• **ASSIGNED TASK**
Using the blog post and comments about the Buranovo Grannies, decide whether each statement below agrees with the text. Answer yes or no for each and quote the exact words that decide it.
1. The grandmothers wrote the lyrics to the song.
2. The commenter dearieme expects to be free of other obligations during the event.
3. The televised contest that the group won took place in Moscow.

• **DOCUMENT SECTION**

━━━━━━━━━━━━━━━━━━━━

According to this BBC News story, “Folk group the ‘Buranovo Grannies’ will compete in the Eurovision Song Contest, after winning a televised contest in Moscow to represent Russia.” Why do I care? Because:

The lyrics to the song, which feature a mixture of English and Udmurt – a language related to Finnish – were written by the grandmothers.
Buranovskiye Babushki became known in Russia with covers – sung in Udmurt – of classics including the Beatles’ Yesterday and the Eagles’ Hotel California.

Needless to say, I will be rooting for them, and I would love to hear “Hotel California” in Udmurt. (Thanks, Trevor!)


  1. dearieme says

    And Engelstink Humpelbert will be singing for Britain: this event will be a not-to-be-missed treat. Unfortunately I shall have a funeral to attend.

  2. Your long wait is over: Hotel California in Udmurt

  3. I might have rooted for them, if they hadn’t decided to spend whatever they gain from their fame so frivolously. I do not like to encourage such wild abandon.

  4. They’re good, but I still prefer the Leningrad Cowboys and the Red Army Choir.

  5. befuggled says

    Come for the languages, stay for the music videos!

  6. michael farris says

    In other news, I have to say I dislike ‘granny’ as a translation of babushka (or Polish babcia). Etymologically I guess it’s kind of accurate but emotionally it seems wrong, especially in extended usage.
    For me the English word doesn’t much emotional warmth and suggests a cantankerous attitude or age inappropriate behavior.
    On the other hand I’m not sure what word work. Grandma seems like a nicer word but somehow resists pluralization for me and mamaw or meemaw seem to regional.
    I think “The little old ladies from Buranovo” sounds nice (and is a nice pop culture reference for my generation) but it’s too long.

  7. Michael, I’ve long puzzled over the shift in stress in English in babúshka. In Russian it is bábushka. I was wondering if there’s a bit of Polish influence there?

  8. “mamaw or meemaw seem too regional.”
    What region is that Michael? I have never heard these terms.

  9. dearieme says

    The Daily Mail now uses “Nan” for granny.

  10. michael farris says

    vanya, both are in common use in the US South as is nanaw now that I think about it. The first vowel of mamaw and nanaw (male version papaw) is that of hat. Meemaw seems to have become more common due to Sheldon using it on Big Bang Theory.
    sashura, I think it’s just a generalized anglophone tendency to pronounce unfamiliar ‘exotic’ words and names (especially if they end in a vowel) on the penultimate.

  11. So why do they say NA-bokov?

  12. Why doesn’t English have proper different words for maternal and paternal grandparents? Huh? It’s embarrassing. Norwegian does.

  13. German has Großeltern mütterlicherseits and väterlicherseits. I bet that’s not proper enough for you, since it’s very like “on the mother’s side” etc. What’s the Norwegian here ?

  14. For me the English word doesn’t much emotional warmth and suggests a cantankerous attitude or age inappropriate behavior.

━━━━━━━━━━━━━━━━━━━━

• **RECORDED INFORMATION**
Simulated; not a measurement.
{"formula": "YNi4Pt", "space_group": "Cmmm", "property": "magnetic ground state among collinear orders", "method": {"name": "r²SCAN", "program": "dft", "known_error": "On metals of V to Ni other than oxides and halides in our tests, it told rightly whether a magnet has a net moment or is an antiferromagnet in 82 of 96, made strong magnets' net moments 14% too large on average, and gave moments to 13 of 22 that have no magnetic order. Its competing phases and elements may have used any of our builds. Put on one zero, their energies agreed within 0.13 meV per atom in nine of ten, but about one magnetic run in fifty ended in another state."}, "notes": ["The moments are spins alone, and a site's is that within a sphere whose radius is about 0.4 of its atom's shortest bond.", "A label such as Ni1 counts that element's sites, in the structure's order.", "The values with spin–orbit coupling rest on a further run, with no atom moved and the spins started along c. All the others leave it out.", "Moments that are too large can reverse the polarisation's sign, as they do in iron.", "In our tests r²SCAN made most magnetic metals' net moments too large, a few by over half. A weak moment can be several times too large, and even a large one may not be real."], "caution": "Some of these results are doubtful; see the notes after them.", "structure": {"cell": {"a": 4.778, "b": 8.945, "c": 3.974}, "sites": [["Y", "2a", 0, 0, 0], ["Ni", "4f", 0.25, 0.25, 0.5], ["Ni", "4i", 0, 0.3172, 0], ["Pt", "2c", 0.5, 0, 0.5]], "relaxed_in": "r²SCAN", "starting_structure": "a guess, made by putting other elements into another crystal's structure, and relaxing or resizing it with learned potentials"}, "values": {"magnetic_order": "ferromagnetic", "kind_of_order_is_decided_in_this_method": true, "net_moment_μB_per_formula_unit": 1.85, "magnetisation_T": 0.25, "site_moments_μB": {"Y": -0.07, "Ni1": 0.58, "Ni2": 0.47, "Pt": 0.14}, "spin_polarisation_at_fermi_level_percent": -49, "with_spin_orbit": {"sizes_of_spin_moments_μB": {"Ni": {"from": 0.46, "to": 0.57}}, "net_spin_moment_μB_per_formula_unit": 1.81}, "without_it_on_the_same_k_points": {"sizes_of_spin_moments_μB": {"Ni": {"from": 0.47, "to": 0.57}}, "net_spin_moment_μB_per_formula_unit": 1.83}, "list_of_orders": [{"order": "parallel spins", "energy_meV_per_magnetic_atom": 0}, {"order": "spins opposed in all of the Ni2–Ni2 pairs at 3.27 Å and none of the Ni1–Ni1 pairs at 3.97 Å (0.4 μB on Ni)", "energy_meV_per_magnetic_atom": 25}, {"order": "spins opposed in all of the Ni1–Ni1 pairs at 3.97 Å (0.4 μB on only half of the Ni)", "energy_meV_per_magnetic_atom": 27}]}, "ground_state": {"method": "r²SCAN", "program": "dft", "energy_above_hull_meV_per_atom": 0}, "notes_on_the_results": {"notes": ["By their coarse meshes of k-points, the list's energies can be several meV off.", "The polarisation is averaged over about 0.1 eV, and is negative since it favours the minority spin.", "This is the lowest state found from 16 collinear starts. The list's distances and energies, per Ni, are from rougher runs with fewer k-points, on the structure relaxed from parallel spins. With the two compared states relaxed and with the full k-points, the best other state lies 24 meV per Ni higher. The list leaves out the state without moments, which lies at +30."]}}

━━━━━━━━━━━━━━━━━━━━

• **RESPONSE FOR THIS EXERCISE**
1. Yes: "were written by the grandmothers"
2. No: "Unfortunately I shall have a funeral to attend."
3. Yes: "after winning a televised contest in Moscow to represent Russia"